Abundant Love

On the doorstep of Mother’s Day, I am in my typical reflective state. Memories are overflowing in my mind; the laughter, the joy, the growth but also the tears, the tantrums, the opportunities for future learning and development. I have ruminating on the behavioral difficulties in the present stage of life and was having trouble pin-pointing a cause until yesterday. I attended a local strategic thinking summit related to poverty, hunger and health education and the leader mentioned that the root of the issues is the scarcity mentality. Something clicked in my brain and now I believe this is also at the root of the issues in our household.
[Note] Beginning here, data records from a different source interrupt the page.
Calculated properties

TbErAg2Se4 (#35) by r2SCAN -> E_form -1.43 eV/atom
clinoenstatite (MgSiO3) by r2SCAN -> E_form -3.07 eV/atom; vs measured: formation enthalpy = -1545 kJ/mol (clinoenstatite, 298.15 K)
Pb0.25Ir0.75O2 (#136), random-alloy phase by r2SCAN -> E_form -0.91 eV/atom
CaVO3 (R-3c) by r2SCAN -> E_form -3.02 eV/atom
CaP3 (P-1) by r2SCAN -> E_form -0.75 eV/atom
Ca0.75Y0.25Mn2Ge2 (I4/mmm), random alloy by r2SCAN -> E_form -0.53 eV/atom
Ba0.492Sr0.508O (#225), random-alloy phase by r2SCAN -> E_form -2.84 eV/atom
ZrSe1.125S1.875 (#11), random-alloy phase by r²SCAN+rVV10 -> E_form -1.36 eV/atom
WSeS (P-3m1) by r²SCAN+rVV10 -> E_form -0.75 eV/atom
Fe(SeO3)F (P21/c) by r²SCAN+U -> E_form -1.53 eV/atom
CaRu0.75Rh0.25O3 (#62), random-alloy phase by r2SCAN -> E_form -2.05 eV/atom
Cd0.75Zn0.25Se (P63mc), random alloy by r²SCAN+rVV10 -> E_form -0.74 eV/atom
Ag2Al2Te3Se (#5) by r²SCAN+rVV10 -> E_form -0.47 eV/atom
Zn2SeS (P-4m2) by r2SCAN -> E_form -0.91 eV/atom
Pd3PtTe8 (#12) by r²SCAN+rVV10 -> E_form -0.37 eV/atom
YGe0.233Si0.767 (Cmcm), random alloy by r2SCAN -> E_form -0.92 eV/atom
paramontroseite VO2 (#62) by r²SCAN+U -> E_form -2.38 eV/atom; vs measured: V2O4 (alpha, P21/c): formation enthalpy = -1427.2 kJ/mol, or -2.4653 eV/atom (298 K)
Ni0.5Cu0.5Nb2O6 (Pbcn), random alloy by r²SCAN+U -> E_form -2.58 eV/atom
Sn0.743Ba0.257Te (#225), random-alloy phase by r²SCAN+rVV10 -> E_form -0.70 eV/atom
Mg2HgTe3 (#9) by r²SCAN+rVV10 -> E_form -0.73 eV/atom
Ba6Au3In (P21/m) by r2SCAN -> E_form -0.58 eV/atom
Ge0.889Sn0.111 (#227), random-alloy phase by r2SCAN -> E_form 0.03 eV/atom
La3B2N4 (#71) by r2SCAN -> E_form -1.51 eV/atom
In0.631Ga0.369P (#216), random-alloy phase by r²SCAN+rVV10 -> E_form -0.39 eV/atom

When MgAl2GeN4 (No. 121) is calculated with r²SCAN, the calculated density is 3.89 g cm⁻³, the E_hull (compound itself excluded from the hull) is 37 meV per atom and the cohesive energy is 5.13 eV per atom.
We ran r²SCAN on Nd2Co2Ga (No. 71) and found that its calculated density is 7.79 g cm⁻³, its E_hull (compound itself excluded from the hull) is 85 meV per atom and its total density of states (TDOS) at EF is 0.51 per eV per atom.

What is the Scarcity Mentality?

Psychology Today published an article on the mental implications of scarcity; The author investigates what happens to our minds and how does this impact our behaviors when we feel we have too little and concludes that scarcity establishes a playground for envy. In a big household, where the sibs share everything- including the same birthday- it is easy to see why there may be an innate drive to be the “fittest” and a natural urgency to collect, store, indulge, and remain in the proverbial spotlight.

We made and make efforts to allow each of the V5 to be an individual; while this is good and was founded in good intention, I believe it may provide fodder for the rivalry. For example, each quint basically has their own brand… Lily loves green, is the biggest fan of the Paw Patrol by far and is known for her collection of horses whereas Ellie is the family’s “cat lady” and has not lived a day in her life in any color except for pink. Again, I believe this is good, it provides a source for identity but has it also promoted a sense of scarcity? Are there limited favorite colors, animals, favorite hobbies, etc? I’m uncertain on how they view this but am also curious if they perceive a scarcity of Daddy’s attention, special time with Mom and warm and fuzzy snuggles with Nana.
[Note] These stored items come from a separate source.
Calculated properties

When bcc V (11-20) (10.7 Å thick) is calculated with DFT-HSE06, the computed E_gap is 0.00 eV. In experiments on bulk V (Im-3m), the band gap is 0 eV (a metal, no gap).
When ordered Cd0.25Zn0.75Te (0 1 0) (Cm, No. 8) (10.9 Å thick) is calculated with r2SCAN+D4, the E_vac − E_VBM is 5.45 eV.
We ran DFT-PBEsol on Ir3RhIn4 (I4/mmm) and found that its lowest q = 0 optical phonon frequency ν_opt (minus sign if imaginary) is 78.02 cm-1.
When a (110) film of Ca5Zn4Ge (about 10 Å thick (on the ordered crystal's own axes), with Sr for the outermost Ca) is calculated with DFT-HSE06, the work function φ is 2.75 eV.
We ran r2SCAN+D3(BJ)-ATM on SrV3O7 (Pmmn, No. 59) and found that its highest spin moment of any atom is 0.779 Bohr magnetons.
When a neutral zinc vacancy defect (Vac_Zn) in LaAgZn2 (Fm-3m, No. 225) (pure-element reservoirs, 32-atom supercell) is calculated with DFT (LDA) (remark: doubtful: it includes the strain energy of another functional's geometry), the E_f is 0.76 eV.
When TiNbCN (I41md, No. 109) is calculated with DFT-PBEsol, the computed E_gap is 0.00 eV.
We ran SevenNet-0 (machine-learned potential) on gold incorporated on the zinc sublattice (Au_Zn) (site 1 of 4) in Cd3HgZn4S8 (Pm, No. 6) (1 of 8 replaced) and found that its ΔE_sub is 1.80 eV.
We ran DFT-PBEsol on Hf2N (P-3m1, No. 164) and found that its formation energy from the elements is -1.33 eV per atom.
When a neutral selenium vacancy defect (Vac_Se) (next to 1 Cd and 3 Hg) in BeCdHg6Se8 (P-42m, No. 111) (pure-element reservoirs, 32-atom supercell) is calculated with DFT-PBEsol, the E_f is 1.78 eV.
We ran r2SCAN+D3(BJ) on SnPt2STe4Se (Cm, No. 8) and found that its average distance between Se and its 3 nearest neighbours is 2.682 Å and its average distance between Te and its 3 nearest neighbours is 2.757 Å.
We ran DFT-PBEsol on a (001)-oriented slab of Mg5In2Sn2 (approximately 12 Å thick, indexed in the ordered unit cell, with Al on the outermost In sites) (remark: doubtful) and found that its density of states within about 0.2 eV of the Fermi energy is 0.379 states/eV per atom.
When a (001) film of Ba2CuP2O8 (about 13 Å thick, with Se for the outermost O) is calculated with HISS, the highest spin moment of any atom is 0.790 Bohr magnetons.
We ran DFT-PBEsol on a neutral native chromium interstitial (Cr_i) in CrPd5P (P4/mmm, No. 123) (periodic cell with 28 atoms) and found that its density of states within about 0.4 eV of the Fermi energy is 0.672 states/eV per atom, its spin polarization near the Fermi level is 67.63 %, its total magnetization of the cell is 17.98 Bohr magnetons and its highest spin moment of any atom is 3.299 Bohr magnetons.
We ran PET-OMAD-S (machine-learned potential) on silver incorporated on the gold sublattice (Ag_Au) (next to 6 Al and 3 Sc) in ScAuAl (P-62c, No. 190) (1 of 12 replaced) and found that its ΔE_sub is 1.14 eV.
When ZnAlSbTe (11-20) (R3m, No. 160) (8.7 Å thick) is calculated with HSE12, the E_vac − E_VBM is 5.64 eV.
We ran mBEEF on Ca substituting for Pt in PtCoO2 (R-3m) (7.69% Ca) and found that its density of states within about 0.4 eV of the Fermi energy is 0.141 states/eV per atom.
When zirconium incorporated on the titanium sublattice (Zr_Ti) in TiIrRhGa (I-4m2, No. 119) (1 of 8 replaced) is calculated with DFT-PBEsol, the density of states within about 0.4 eV of the Fermi energy is 0.295 states/eV per atom.
When Au2AgInSb (P3m1, No. 156) is calculated with DFT (LDA), the density of states within about 0.2 eV of the Fermi energy is 0.369 states/eV per atom.
We ran r2SCAN+SOC on Cu2CdSiS2Se2 (Fmm2, No. 42) and found that its electron effective mass m* is 0.17 m₀.
We ran MACE-MPA-0 (machine-learned potential) on Sr2MgS2I2 (I4/mmm, No. 139) and found that its bulk modulus B_0 is 36 GPa.
We ran DFT-r2SCAN on Pt3Au2Cu2 (P-1) and found that its density of states within about 0.4 eV of the Fermi energy is 0.610 states/eV per atom.
We ran DFT-HSE06 on a neutral O vacancy (next to 3 Zr) in PbZrO3 (P21/c) (40-atom cell) and found that its computed width of the largest electronic gap close to E_F is 2.074 eV and its computed energy separation between the highest filled and lowest empty states is 1.783 eV.
We ran SevenNet-0 (machine-learned potential) on SrBeAsH (P3m1) and found that its C44 is 30.99 GPa, its Poisson's ratio (Voigt–Reuss–Hill average) is 0.301, its isotropic aggregate V_P is 4.999 km/s, its polycrystalline transverse sound velocity is 2.666 km/s and its elastic Debye temperature θ_D is 347.0 K.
{"formula": "monoclinic Ga₂O₃", "case": "Rh_{Ga} center, charge 0, on the Ga site with 6 O at 1.94 to 2.07 Å, atom: Ga with 4 O at 1.83 to 1.87 Å, 3.4 Å from the defect", "xc": "r2SCAN ΔSCF", "remark": "such values missed their lab check, which had only other elements", "Ga 2p binding energy shift with respect to the corresponding site in the pristine bulk [eV]": -0.11, "Ga 2p core-level shift with respect to the site-averaged pristine bulk value [eV]": -0.07, "Ga 2p initial-state CLS vs. the equivalent site in defect-free bulk [eV]": -0.08, "ΔEB(Ga 2p) due to final-state effects (vs. the same site in the pristine host) [eV]": -0.03}
{"formula": "aqueous cleavage of the Si-Si bond of Si(AsH2)(SiH3)(OH)-SiH3 (a cluster model of silicon with arsenic) by F⁻", "case": "3 further explicit waters, etchant at 1 mol/L, an alternative to the lowest path found, associative path", "xc": "LC-ωPBE-D3(BJ)/SMD//B3LYP-D4", "remark": "this method missed its lab check", "Gibbs free energy of activation ΔG‡ at 25 °C for the greatest climb from the reactants or any previously reached minimum [kJ mol⁻¹]": 92.3}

Simulation summary

crystal	symmetry	method	result
triclinic PuMg2RbCl8	P-1, #2	r²SCAN+rVV10	local magnetic moment on Pu 4.70 Bohr magnetons
CaCo2Mn4O12	P1	r²SCAN+U+rVV10	formation energy -1.82 eV per atom
orthorhombic Pt2IrMg	Cmmm, #65	r²SCAN	ρλ figure of merit along the worst transport axis 9.04 ×10⁻¹⁶ Ω m²
orthorhombic Ga3Ca2Ge	Pmm2, #25	r²SCAN	ρλ figure of merit along the worst transport axis 31.3 ×10⁻¹⁶ Ω m²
{"formula": "Fe2Sc3B3O12", "sg": "Ia-3d", "xc": "r²SCAN+U", "magnetization M [μB per atom]": 0.00}
{"formula": "cubic NiO", "xc": "PBE", "magnetization M [μB per atom]": 0.00}
{"formula": "AgPtO3", "sg": "Fd-3m", "xc": "r2SCAN", "magnetization M [μB per atom]": 0.20}
{"formula": "tetragonal CaCsP", "sg": "P4/nmm, no. 129", "xc": "PBE", "magnetization M [μB per atom]": 0.00}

Simulation summary

ωB97M-V/C-PCM//B3LYP-D4 run on aqueous cleavage of the Si-N bond of Si(OPO(OH)2)(OH)2-NHSiH3 (a cluster model of nitride in phosphoric acid) by H3PO4, 3 further explicit waters, etchant at 1 mol/L, associative path (remark: this method missed its lab check; the change with temperature is unreliable; ωB97M-V's Si-N barriers are far below those from measured etch rates) finished: log10(k_Eyring/s⁻¹) per bond at 80 °C with 1 mol/L etchant = 5.5, log10(k_Eyring/s⁻¹) per bond at 160 °C with 1 mol/L etchant = 6.8
RPBE//rev-vdW-DF2 run on elementary step SiBr3I* → SiBr2I* + Br* over the silicon-terminated (021) facet of C49-phase TiSi2 (axis convention a < c < b) (remark: the reactant is unbound in this method, so this means little) finished: E_TS − E_IS, with the adsorbed reactant as initial state = 0.27 eV
binary-encounter-Bethe (BEB) theory on Hartree-Fock orbitals with an ωB97M-V threshold run on gaseous Ta(NEt)H3, name: (ethylimido)trihydridotantalum (remark: not checked against measurements; Hartree-Fock's electronic state may differ from DFT's) finished: electron-impact TICS at 10 eV = 0.0749 Å², electron-impact TICS at 12 eV = 0.607 Å², electron-impact TICS at 15 eV = 2.23 Å², electron-impact TICS at 20 eV = 5.45 Å², electron-impact TICS at 30 eV = 9.72 Å², electron-impact TICS at 50 eV = 12.9 Å²
RPBE run on B32 LiZn (remark: not checked against measurements) finished: A_FS (sum of spin-up and spin-down) = 33.9 Å⁻², mean Fermi velocity v_F = 10.4 ×10⁵ m/s, Fermi-level DOS per atom = 0.327 states/(eV atom)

DFT results

r2SCAN+U run on scheelite lutetium vanadate finished: atomic volume = 11.3 Å³/atom; vs expt.: LuVO4 (I41/amd): volume = 12.80 Å³/atom (298 K, diffraction)
r2SCAN+rVV10 run on InGaSe3 (C2/m) finished: theoretical density = 5.60 g/cm^3, ΔE vs. competing phases = 52 meV per atom, cohesive energy per atom = 3.40 eV/atom
DFT-r2SCAN run on CsAuP (C2/m) finished: K_0 = 24 GPa
DFT-r2SCAN run on Ni2ZnAl (Fm-3m) finished: magnetic moment = 0.00 μB/atom
Boltzmann equation in r2SCAN run on Cs3CuSi4 (Pmmn), temperature: 300 finished: r2SCAN direction-averaged lattice thermal conductivity κ_L at 300 K = 0.78 W m⁻¹ K⁻¹, lattice thermal conductivity along the least conductive direction at 300 K (BTE, r2SCAN) = 0.38 W m⁻¹ K⁻¹, max/min LTC anisotropy at 300 K (DFT-r2SCAN + BTE) = 3.78, ⟨Γ/ω⟩ (phonon BTE, r2SCAN, 300 K) = 4.77 %, off-diagonal share of the lattice thermal conductivity at 300 K from r2SCAN Boltzmann transport = 9.35 %
DFT-HSE06 run on BaBiCuTe3 (Pnma) finished: computed VBM–CBM gap = 1.24 eV
DFT-r2SCAN run on Ag5Te4 (Pmm2) finished: rms electron velocity at the Fermi level = 4.88 10⁵ m/s, a-axis plasma frequency = 3.78 eV, ω_p,b = 3.93 eV, ω_p,c = 2.71 eV
Boltzmann equation in PET-MAD, on a structure that the potential relaxed and DFT didn't run on ZrO2 (zirconium oxide) (P42/mnm), temperature: 300 finished: coherence (tunnelling) conductivity normalised to total κ_L at 300 K (BTE, MLIP force constants) = 2.20 %, relative contribution of four-phonon processes to the scattering of heat-carrying modes at 300 K, from the Boltzmann transport equation with a machine-learned potential = 5.7 %, MLIP-BTE mean free path Λ_50 at 50% thermal conductivity accumulation at 300 K = 23.5 nm, a-axis lattice thermal conductivity at 300 K (BTE, machine-learned potential) = 15.27 W m⁻¹ K⁻¹, MLIP-based phonon thermal conductivity in the b direction at 300 K from Boltzmann transport theory = 15.27 W m⁻¹ K⁻¹, lattice thermal conductivity along the c axis at 300 K (BTE, MLIP) = 21.39 W m⁻¹ K⁻¹; vs expt.: ZrO2 (phase not stated): thermal conductivity = 1.97 W/(m K), thermal conductivity = 2 W/(m K) (typical value)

In my study on scarcity, I also learned that it can propel individuals to action. When there is abundant time then there is no urgency to learn, explore and achieve. So, how do we preserve the benefits of scarcity while encouraging an abundance mentality?

What is the Abundance Mentality?

Dr. Stephen Covey, author of the Seven Habits of Highly Effective People, shares that the scarcity mentality is a “zero-sum paradigm” and that individuals who are rutted in this mindset have a difficult time sharing both recognition and power whereas the “Abundance Mentality” is a product of personal security. This alternative mentality is the paradigm of plenty with enough to share. This security permits the sharing of self and resources to benefit the greater whole, the team, the family.

Every parent who knows love – agape love (Psalm 86:15; John 3:16) – knows that it can be given and received infinitely to a child; it is unconditional. Love is a universal language which surpasses our understanding. A mother’s love starts long before conception and truly never ends. I believe it originates when one is a little girl and she finds joy in taking care of another. I want my children to know this at the core of their beings. Mommy will always love them.

How can we foster Abundance?

Like other parents and caregivers, I want my children to know who they are, that they are loved and that there is enough of most things, whether it be what’s for dinner, toys, crayons, etc. to go around. How can we foster the abundance mentality in our homes so we can help our children to identify the appropriate time for competition and teach them to see win:win solutions? Leaders in this area suggest the following:

  • Model Appreciation. Say please and thank you and mean it. Demonstrate the value that we have in others for what they say and do.

 

  • Remind ourselves and others that there is more than enough. In the day and age of social media, comparing yourself to others is an epidemic but it can be stopped with a choice. We must stop the envy, the peeking at the “greener” grass next door, and embrace a culture of inclusion and attitude of gratitude.

 

  • Seek Opportunity with Optimism. Be the “glass is half full” person that people like to be around. Choose to see hardships as opportunities for progress, not unattainable perfection.

 

  • Be the Change. I love this quote made by Gandhi in years passed because of its truth. We need to give more of what we want. Our children are constantly watching and learning. We can foster gratitude and abundance by giving; giving our time, talents and treasures away.

 

In closing, I wish all of you mothers and blessed Mother’s Day filled with smiles, happy tears and memories that will last a lifetime.